Ford Motor Company announced it is against state aids for General Motors’ European brands Opel and Vauxhall. "We believe companies should pay for restructuring themselves," said Wolfgang Schneider, head of legal, governmental environmental affairs of Ford Europe. "State aid maintains weak players that should not be in the market,” added the official, quoted by the Automotive News Europe.

General Motors is looking for about EUR1.8 billion (USD 2.4 billion) in state aid from European countries that have Opel or Vauxhall factories, including Germany and the United Kingdom which are currently hosting the biggest plants. The money would be spent on a turnaround plan that aims to send home 8,300 of its 48,000 workers, reduce capacity by a fifth and return the company to profit in two years.
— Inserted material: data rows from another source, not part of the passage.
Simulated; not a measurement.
{"formula": "V7Ga3", "space_group": "C2/m", "property": "orbital make-up of the electronic states", "method": {"name": "r²SCAN, with Löwdin's projections of the states", "program": "our DFT code", "known_error": "In our tests on 61 crystals, our DFT code and VASP agreed within 0.05 eV on a centre and 1 point on a share nine times in ten, but another choice of orbitals often changes a share by 10 to 60% of itself, and typically moves a centre by 0.1 eV, or by 0.3 for an early metal's d and 0.7 for a metal's p."}, "notes": ["Our DFT code projects the states on free atoms' orbitals, made orthogonal by Löwdin's method, and our own script averages over energy, so counts and shares are approximate.", "A shell's centre is the mean energy of the middle 80% of its filled states, over all its element's atoms, and its marks are the means around their 10% and 90% points. Its count includes its share of the bonds, so a formally empty shell has one too.", "Energies are from the Fermi level, and states are counted down to −17 eV. A shell may have gaps between its marks, so its centre is a mean and needn't be a level. Weight in a distant band can pull a mark far out, and the centre too.", "Densities of states are of both spins, and are converged to about 5%, except beside narrow peaks and in dips. Those at the Fermi level are averaged over about 0.1 eV, so beside a steep edge they take in its tail.", "The rest of the states lies in shells that aren't named, such as most elements' outer s, or in no orbital, as between the atoms. Most metals' empty p shells aren't projected on, so their neighbours' counts and shares take in part of that weight.", "The remaining notes are on the crystal's structure and ground state.", "r²SCAN can give a metal moments that are too large, or that the real one lacks, and can choose the wrong order.", "r²SCAN's large moments on V made several metals' volumes over 5% too large in our tests."], "values": {"filled_shells": {"V 3d": {"electrons_per_atom": 3.9, "centre_eV": -1.6, "lower_mark_eV": -3.6, "upper_mark_eV": -0.5}, "Ga 4s": {"electrons_per_atom": 1.2, "centre_eV": -7.13, "lower_mark_eV": -8.8, "upper_mark_eV": -4.1}, "Ga 4p": {"electrons_per_atom": 2.7, "centre_eV": -2.9, "lower_mark_eV": -5.7, "upper_mark_eV": -0.9}}, "states_at_the_fermi_level_per_eV_per_atom": 0.55, "mean_states_per_eV_per_atom_in_ranges_from_the_fermi_level": {"−1.5 to 0 eV": 1.11, "−0.3 to 0 eV": 0.63, "0 to 0.3 eV": 0.44, "0 to 1.5 eV": 0.82}, "shares_at_the_fermi_level_percent": {"V 3d": 85, "Ga 4p": 8, "Ga 4s": 1, "the rest": 6}, "states_at_the_fermi_level_per_eV_per_atom_of_its_element": {"V 3d": 0.67, "Ga 4s": 0.013, "Ga 4p": 0.15}}, "structure": {"cell": {"a": 13.172, "b": 4.225, "c": 5.285, "beta": 107.92}, "sites": [["V", "2a", 0, 0, 0], ["V", "4i", 0.1991, 0, 0.781], ["V", "4i", 0.3978, 0, 0.1086], ["V", "4i", 0.4005, 0, 0.6134], ["Ga", "2c", 0, 0, 0.5], ["Ga", "4i", 0.1999, 0, 0.2686]], "relaxed_in": "r²SCAN", "starting_structure": "a calculated one from the Alexandria database"}, "ground_state": {"method": "r²SCAN", "program": "our DFT code", "energy_above_hull_meV_per_atom": 21, "magnetic_order": "antiferromagnetic"}, "notes_on_the_results": {"notes": ["Within 1.5 eV of the Fermi level the density of states, per eV and atom and averaged over about 0.1 eV, is highest (1.69) at −1.35 eV. It stays above half of that from −2.12 to −0.43 eV, which reaches beyond those 1.5 eV. Within 1.5 eV of the Fermi level it is lowest (0.42) at +0.15 eV."]}, "run_times": {"this_property": ["Our DFT code, r²SCAN single point with density of states (20 atoms, 9×9×9 k-mesh, 16×16×16 k-mesh for the density of states, spin-polarised): 6.9 min on 16 vCPUs (AMD EPYC)."]}}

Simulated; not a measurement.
{"formula": "Zr2CoBi", "space_group": "P2_1/m", "property": "altermagnetism and spin splitting", "method": {"name": "r²SCAN", "program": "dft", "known_error": "Its classing of a given order agreed with a second analysis for all 137 antiferromagnets in our tests, so it is as sure as the calculated order and structure."}, "notes": ["The values leave out spin–orbit coupling.", "The remaining notes are on the crystal's structure and ground state.", "r²SCAN puts the magnetic metals Cr, Fe and Co too low in energy beside many of their compounds, so one that has been made can seem unstable, most of all where that element is among its competing phases.", "A non-collinear magnetic order, of which none was calculated, may be lower."], "caution": "The crystal's structure or ground state is in some doubt; see the notes after the results.", "values": {"is_altermagnet": false, "largest_spin_moment_within_a_sphere_μB": 1.19}, "structure": {"cell": {"a": 5.82, "b": 3.831, "c": 7.867, "beta": 107.05}, "sites": [["Zr", "2e", 0.1572, 0.25, 0.4009], ["Zr", "2e", 0.7694, 0.25, 0.9509], ["Co", "2e", 0.1014, 0.25, 0.7904], ["Bi", "2e", 0.6081, 0.25, 0.2888]], "relaxed_in": "r²SCAN", "starting_structure": "a calculated one from the Alexandria database"}, "ground_state": {"method": "r²SCAN", "program": "dft", "energy_above_hull_meV_per_atom": 74, "magnetic_order": "antiferromagnetic"}, "notes_on_the_results": {"notes": ["In the calculated order, spins are opposed in all of the Co–Co pairs at 3.83 Å and in half at 4.27 Å. The real crystal's pattern can be another.", "It isn't an altermagnet, since a translation takes one spin's atoms to the other's, which makes the two spins' bands the same at every k-point. None of the orders that were searched is one.", "The remaining notes are on the crystal's structure and ground state.", "Only some starts reach its moments, and DFT often gives such a metal moments that the real one lacks, so this one's may not be real."]}}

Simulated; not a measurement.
{"formula": "ScAuSi", "space_group": "P-6m2", "property": "plasma frequency and Fermi velocity", "method": {"name": "r²SCAN", "program": "The DFT code and BoltzTraP2 26.3.1", "known_error": "In our tests on 28 metals, its plasma frequencies missed the measured ones by 13% in the median and were mostly too high, most of all in the magnets Fe and FeSn, at 1.7 and 2.6 times the measured."}, "notes": ["BoltzTraP2 interpolated the bands from 416 irreducible k-points. The sums over the Fermi surface are at 300 K, without spin–orbit coupling. The plasma frequency is Drude's, unscreened. All electrons are taken to have one mean free path λ, which isn't calculated. Correlations that make electrons heavier are left out."], "caution": "Some of these results are doubtful; see the notes after them.", "values": {"plasma_frequency_eV": 1.47, "rms_fermi_velocity_1e5_m_per_s": 3.86, "resistivity_times_mean_free_path_1e-16_ohm_m2": 112, "lowest_plasma_frequency_eV": 1.19, "highest_plasma_frequency_eV": 1.6, "resistivity_times_mean_free_path_along_best_axis_1e-16_ohm_m2": 108, "resistivity_times_mean_free_path_along_worst_axis_1e-16_ohm_m2": 121}, "structure": {"cell": {"a": 4.222, "c": 6.87}, "sites": [["Sc", "1a", 0, 0, 0], ["Sc", "1b", 0, 0, 0.5], ["Au", "2h", "1/3", "2/3", 0.2146], ["Si", "2i", "2/3", "1/3", 0.296]], "relaxed_in": "r²SCAN", "starting_structure": "a measured one from the Crystallography Open Database"}, "ground_state": {"method": "r²SCAN", "program": "dft", "energy_above_hull_meV_per_atom": 0, "magnetic_order": "none"}, "notes_on_the_results": {"notes": ["The plasma frequency is 1.60 eV in the ab plane and 1.19 along c, with a root mean square of 1.47.", "The resistivity times λ is 108 × 10⁻¹⁶ Ω m² in the ab plane and 121 along c, with a harmonic mean of 112.", "In this method it has few carriers, whose number rests on a slight overlap of the bands, so these figures are only rough.", "The remaining notes are on the crystal's structure and ground state.", "Spin–orbit coupling takes the ground state's density of states at the Fermi level from 0.12 to 0.15 per eV per atom."]}, "run_times": {"this_property": ["r²SCAN single point with band energies, 4 runs (6 atoms, 600 k-points): from 18 s (bands at 320 k-points) to 33 s (bands at 180 k-points) on 4 vCPUs, summing to 92 s.", "r²SCAN single point with band energies (6 atoms, 600 k-points, bands at 416 k-points): 15 s on 16 vCPUs (AMD EPYC).", "BoltzTraP2, band interpolation and Boltzmann transport, 3 runs (6 atoms, 4 bands): from 4 s (64 irreducible k-points) to 4 s (416 irreducible k-points) on 4 vCPUs (Intel Xeon), summing to 12 s.", "Together these used 11 vCPU-minutes."]}}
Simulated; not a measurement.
{"formula": "In2Te3", "space_group": "Imm2", "property": "surface energy and band edges", "of": {"face": "(0 1 0)", "termination": "In, with Te at 0.14 Å beneath it as cut"}, "method": {"name": "r²SCAN+rVV10 on a slab, with HSE06 for the band edges that are marked so", "program": "dft", "known_error": "In our tests on ten faces, ionisation energies were on average 0.4 eV off in HSE06 and 0.8 in r²SCAN, and up to 1.1 and 1.7 too low (MgO), and seven faces' affinities 0.3 and 0.4 eV off on average, and up to 0.9 and 1.2; the surface energy is untested."}, "notes": ["The cut breaks 7.3 In–Te (2.83 Å) bonds per nm², for the two new faces together.", "The slab is bare and stoichiometric. A learned potential (PET-OMat) chose its cut and starting positions, from which r²SCAN+rVV10 relaxed it, with its middle held. A reconstruction may have been missed.", "The values leave out spin–orbit coupling.", "The remaining notes are on the crystal's structure and ground state.", "Without spin–orbit coupling, a narrow gap in r²SCAN+rVV10 of a compound of Sb, Te, Hg or Tl can be too wide as well as too narrow."], "caution": "The crystal's structure or ground state is in some doubt; see the notes after the results.", "values": {"surface_energy_J_per_m2": 0.51, "ionisation_energy_eV": 5.18, "electron_affinity_eV": 4.62, "ionisation_energy_hse06_eV": 5.45, "electron_affinity_hse06_eV": 4.52, "gap_at_face_eV": 0.56, "tensile_surface_stress_averaged_over_directions_N_per_m": 0.4, "outer_atoms_move_out_from_slab_middle_A": {"In": -0.41}}, "structure": {"cell": {"a": 4.377, "b": 13.178, "c": 6.247}, "sites": [["In", "4d", 0, 0.16, 0], ["Te", "2a", 0, 0, 0.2784], ["Te", "4d", 0, 0.3502, 0.2085]], "relaxed_in": "r²SCAN+rVV10", "starting_structure": "a calculated one from the Materials Project", "slab": {"atoms": 15, "thickness_A": 19.8, "surface_cell": {"a": 4.38, "b": 6.25, "gamma": 90.0}}}, "ground_state": {"method": "r²SCAN+rVV10", "program": "dft", "energy_above_hull_meV_per_atom": 9, "magnetic_order": "none"}, "notes_on_the_results": {"notes": ["Another cut of this face gives 0.61 J/m².", "The remaining notes are on the crystal's structure and ground state.", "The crystal lies 9 meV per atom above another structure of this formula, one from our own calculations in space group Cc."]}, "run_times": {"this_property": ["The learned potential PET-OMat, first guess at the structure, which DFT may not use (5 atoms): 11 s on 4 vCPUs (AMD EPYC).", "The learned potential PET-OMat, screening and relaxations of candidate slabs, 3 runs (at most 128 atoms): from 33 s (1 face) to 3.7 min (14 faces) on 16 vCPUs, summing to 5.0 min.", "r²SCAN+rVV10 relaxation in a fixed cell, 8 runs (cell with vacuum): from 20 s (10 atoms, 24 k-points, 6 steps) to 61 s (30 atoms, 12 k-points, 8 steps) on 16 vCPUs (AMD EPYC), summing to 5.2 min.", "r²SCAN+rVV10 single point, 8 runs: from 13 s (10 atoms, 126 k-points) to 39 s (35 atoms, 15 k-points, cell with vacuum) on 16 vCPUs (AMD EPYC), summing to 3.1 min.", "r²SCAN+rVV10 single point, 8 runs: from 10 s (10 atoms, 12 k-points, cell with vacuum) to 27 s (20 atoms, 8 k-points, cell with vacuum) on 4 vCPUs (AMD EPYC), summing to 2.5 min.", "r²SCAN+rVV10 single point with band energies, 4 runs (cell with vacuum): from 22 s (15 atoms, 35 k-points, bands at 26 k-points) to 72 s (30 atoms, 21 k-points, bands at 21 k-points) on 16 vCPUs (AMD EPYC), summing to 3.6 min.", "r²SCAN+rVV10 single point with band energies, 2 runs (5 atoms, bands at 1 k-point): 7 s (72 k-points) and 8 s (135 k-points) on 4 vCPUs (AMD EPYC).", "HSE06 single point with band energies (5 atoms, 72 k-points, bands at 3 k-points): 24 s on 16 vCPUs (AMD EPYC).", "HSE06 single point, 4 runs (cell with vacuum): from 15 s (10 atoms, 12 k-points) to 2.3 min (25 atoms, 9 k-points) on 16 vCPUs, summing to 4.2 min.", "Together these used 5.9 vCPU-hours.", "These runs were for 4 cuts of its faces together."]}}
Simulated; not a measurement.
{"formula": "CuCrO2", "space_group": "R-3m", "property": "the elastic constants, and the bulk, shear and Young's moduli", "method": {"name": "small strains, starting from the crystal as relaxed in LAK", "program": "VASP 6.6.1", "run_in": "LAK", "as_run": ["VASP strained the relaxed crystal, in LAK."], "in_general": "The cell is strained slightly along each independent direction, its atoms are relaxed, and the elastic constants are read from the stresses, in the ground state's own method and magnetic order. The moduli are Hill's means for a dense polycrystal at 0 K. They say how a perfect crystal gives at first, and nothing of when it yields or breaks. Our DFT code, VASP or ABINIT gives the forces and stresses, and our own scripts fit the constants to them. Outside our DFT code they also relax the atoms, and they correct VASP's stress for its cutoff."}, "notes": ["VASP strained the relaxed crystal, in LAK."], "caution": "Some of these results are doubtful; see the notes after them.", "structure": {"cell": {"a": 3.03, "c": 17.208}, "sites": [["Cu", "3a", 0, 0, 0], ["Cr", "3b", 0, 0, 0.5], ["O", "6c", 0, 0, 0.1085]], "relaxed_in": "LAK", "starting_structure": "a measured one from the Crystallography Open Database"}, "values": {"bulk_modulus_in_GPa": null, "shear_modulus_in_GPa": null, "Young's_modulus_in_GPa": null}, "notes_on_the_results": {"notes": ["Stiffness: no reliable result. A strained cell lies 0.3 meV per atom higher than it would if its stress were linear in the strain, so the stresses give no reliable elastic constants. That can happen where a strain lets an open shell's orbitals or spins settle into another state, or where the crystal is near an instability.", "A linear fit to the stresses all the same gives, in GPa, C₁₁ = 253, C₁₂ = 84.5, C₁₃ = 113, C₃₃ = 467, C₄₄ = 43.0, C₁₄ = −4.2 (atoms relaxed under strains of about 1%, x along a and y in the plane of a and b). Hill's mean of those gives a bulk modulus of 169 GPa and a shear modulus of 70.9 GPa. These numbers may be far off, and don't count as results."]}, "run_times": {"this_calculation": ["The learned potential PET-OMat, finite-difference Hessian to precondition DFT's relaxation, 5 runs (4 atoms): 8 to 10 s each on 4 vCPUs (Intel Xeon), summing to 45 s.", "VASP, LAK relaxation in a fixed cell for the elastic constants, 4 runs (4 atoms, 400 k-points, spin-polarised): from 1.9 min (2 steps) to 2.9 min (3 steps) on 16 vCPUs (Intel Xeon), summing to 9.8 min.", "VASP, LAK relaxation in a fixed cell for the elastic constants (4 atoms, 400 k-points, spin-polarised, 2 steps): 2.1 min on 4 vCPUs (AMD EPYC).", "Together these used 2.8 vCPU-hours."]}}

Ford’s Schneider said that gaining government funds would be a wrong thing to do, since state aid for automakers and suppliers had prevented restructuring in Europe’s auto industry, which struggles to deal with a 30 percent overcapacity. He explained on a conference call with journalists on Thursday that state aid in the form of soft loans and cash injections was not good for the overall health of the industry or companies such as Ford that restructured early.

It is not the first time when Ford criticized government aids to European automakers. The American auto giant has also spoken against the aid to Renault and PSA Peugeot-Citroen, which were awarded 3 billion euros each in low-interest loans from the French government in February 2009. The state only asked in return that Renault and PSA Peugeot Citroen promise to safeguard jobs at their factories in France.